First Harvest, Celtic Style

Got some Irish, Scottish, Welsh in your ancestry? Or maybe some of the original Brits (Celtic) in your English ancestry, or Gallic that came to he islands with the Norman conquest? Celttc culture once covered a huge part of the European continent only to be run off to Britain those annoying Romans. Some of these holidays were baptized and melded into Christianity, especially . Easter with Ostara (the spring equinox, with bonfires at dawn), as well as Sammain/Hallowe’en (All Saints’ Day), Yul and Christmas(and midnight mass).. Others live on in other customs, like Groundhog Day (Imbolc) and the fertility festival of Beltain (May Day, the maypole as a mating ritual).. Lithia, the summer solstice was celebrated with midday bonfires, a midsummer holiday that is most closely kin to July 4th in this country.
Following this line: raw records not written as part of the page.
Relaxed structures: In2GaP3

Biaxial strain was applied to In2GaP3 in the (001) plane. Positive strain is tensile. Indices refer to the conventional cell of the ordered crystal (I-4m2). The atoms and the rest of the lattice relaxed, so that the only stress is the imposed one.

In2GaP3 (I-4m2), relaxed in PBEsol+D3 (GPAW):
{"group": "I-4m2", "cell": {"a": 4.031, "c": 17.171}, "sites": [["Ga", "2b", 0, 0, 0.5], ["In", "4e", 0, 0, 0.1629], ["P", "2d", 0, 0.5, 0.75], ["P", "4f", 0, 0.5, 0.0754]]}

In2GaP3 (I-4m2), -1% biaxial strain in the (001) plane, relaxed in PBEsol (VASP):
{"group": "I-4m2", "cell": {"a": 4.005, "c": 17.436}, "sites": [["Ga", "2b", 0, 0, 0.5], ["In", "4e", 0, 0, 0.1626], ["P", "2d", 0, 0.5, 0.75], ["P", "4f", 0, 0.5, 0.0744]]}

In2GaP3 (I-4m2), -1% biaxial strain in the (001) plane, relaxed in r2SCAN (VASP):
{"group": "I-4m2", "cell": {"a": 4.018, "c": 17.518}, "sites": [["Ga", "2b", 0, 0, 0.5], ["In", "4e", 0, 0, 0.1625], ["P", "2d", 0, 0.5, 0.75], ["P", "4f", 0, 0.5, 0.0743]]}

In2GaP3 (I-4m2), -2% biaxial strain in the (001) plane, relaxed in PBEsol (VASP):
{"group": "I-4m2", "cell": {"a": 3.965, "c": 17.61}, "sites": [["Ga", "2b", 0, 0, 0.5], ["In", "4e", 0, 0, 0.1626], ["P", "2d", 0, 0.5, 0.75], ["P", "4f", 0, 0.5, 0.0744]]}

In2GaP3 (I-4m2), -2% biaxial strain in the (001) plane, relaxed in r2SCAN (VASP):
{"group": "I-4m2", "cell": {"a": 3.978, "c": 17.685}, "sites": [["Ga", "2b", 0, 0, 0.5], ["In", "4e", 0, 0, 0.1625], ["P", "2d", 0, 0.5, 0.75], ["P", "4f", 0, 0.5, 0.0743]]}

In2GaP3 (I-4m2), -3% biaxial strain in the (001) plane, relaxed in PBEsol (VASP):
{"group": "I-4m2", "cell": {"a": 3.924, "c": 17.782}, "sites": [["Ga", "2b", 0, 0, 0.5], ["In", "4e", 0, 0, 0.1626], ["P", "2d", 0, 0.5, 0.75], ["P", "4f", 0, 0.5, 0.0743]]}

In2GaP3 (I-4m2), -3% biaxial strain in the (001) plane, relaxed in PBEsol+D3 (GPAW):
{"group": "I-4m2", "cell": {"a": 3.91, "c": 17.727}, "sites": [["Ga", "2b", 0, 0, 0.5], ["In", "4e", 0, 0, 0.163], ["P", "2d", 0, 0.5, 0.75], ["P", "4f", 0, 0.5, 0.0754]]}

In2GaP3 (I-4m2), -3% biaxial strain in the (001) plane, relaxed in r2SCAN (VASP):
{"group": "I-4m2", "cell": {"a": 3.937, "c": 17.85}, "sites": [["Ga", "2b", 0, 0, 0.5], ["In", "4e", 0, 0, 0.1625], ["P", "2d", 0, 0.5, 0.75], ["P", "4f", 0, 0.5, 0.0743]]}

In2GaP3 (I-4m2), -3% biaxial strain in the (001) plane, relaxed in PBE (CP2K):
{"group": "I-4m2", "cell": {"a": 3.986, "c": 18.037}, "sites": [["Ga", "2b", 0, 0, 0.5], ["In", "4e", 0, 0, 0.1626], ["P", "2d", 0, 0.5, 0.75], ["P", "4f", 0, 0.5, 0.0744]]}

In2GaP3 (I-4m2), -3% biaxial strain in the (001) plane, other dimensions held, relaxed in PBEsol (VASP):
{"group": "I-4m2", "cell": {"a": 3.924, "c": 17.258}, "sites": [["Ga", "2b", 0, 0, 0.5], ["In", "4e", 0, 0, 0.1624], ["P", "2d", 0, 0.5, 0.75], ["P", "4f", 0, 0.5, 0.0741]]}

In2GaP3 (I-4m2), -3% biaxial strain in the (001) plane, other dimensions held, relaxed in r2SCAN (VASP):
{"group": "I-4m2", "cell": {"a": 3.937, "c": 17.347}, "sites": [["Ga", "2b", 0, 0, 0.5], ["In", "4e", 0, 0, 0.1624], ["P", "2d", 0, 0.5, 0.75], ["P", "4f", 0, 0.5, 0.0741]]}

But one lonesome little Celtic holiday seems to have disappeared from memory. This sweet little holiday on the first day of August is Lammas or Lughnasad, the celebration of first Harvest. I sit at the table with my friends eating fresh corn and tomatoes from the farmers’ market just two days before the holiday. As the Druids disappeared and the Celts turned to Christianity, Lammas was celebrated by bringing the first fruits of the harvest to church for a blessing, a custom carried on in this country into colonial times. I myself have led a blessing of the vegetables service, which is must less disaster-prone than a blessing of the animals and also provided fresh vegetables to our local food bank.

So add an upbeat holiday to your calendar the first of August and celebrate the abundance of harvest and the rich taste of fresh fruits and vegetables!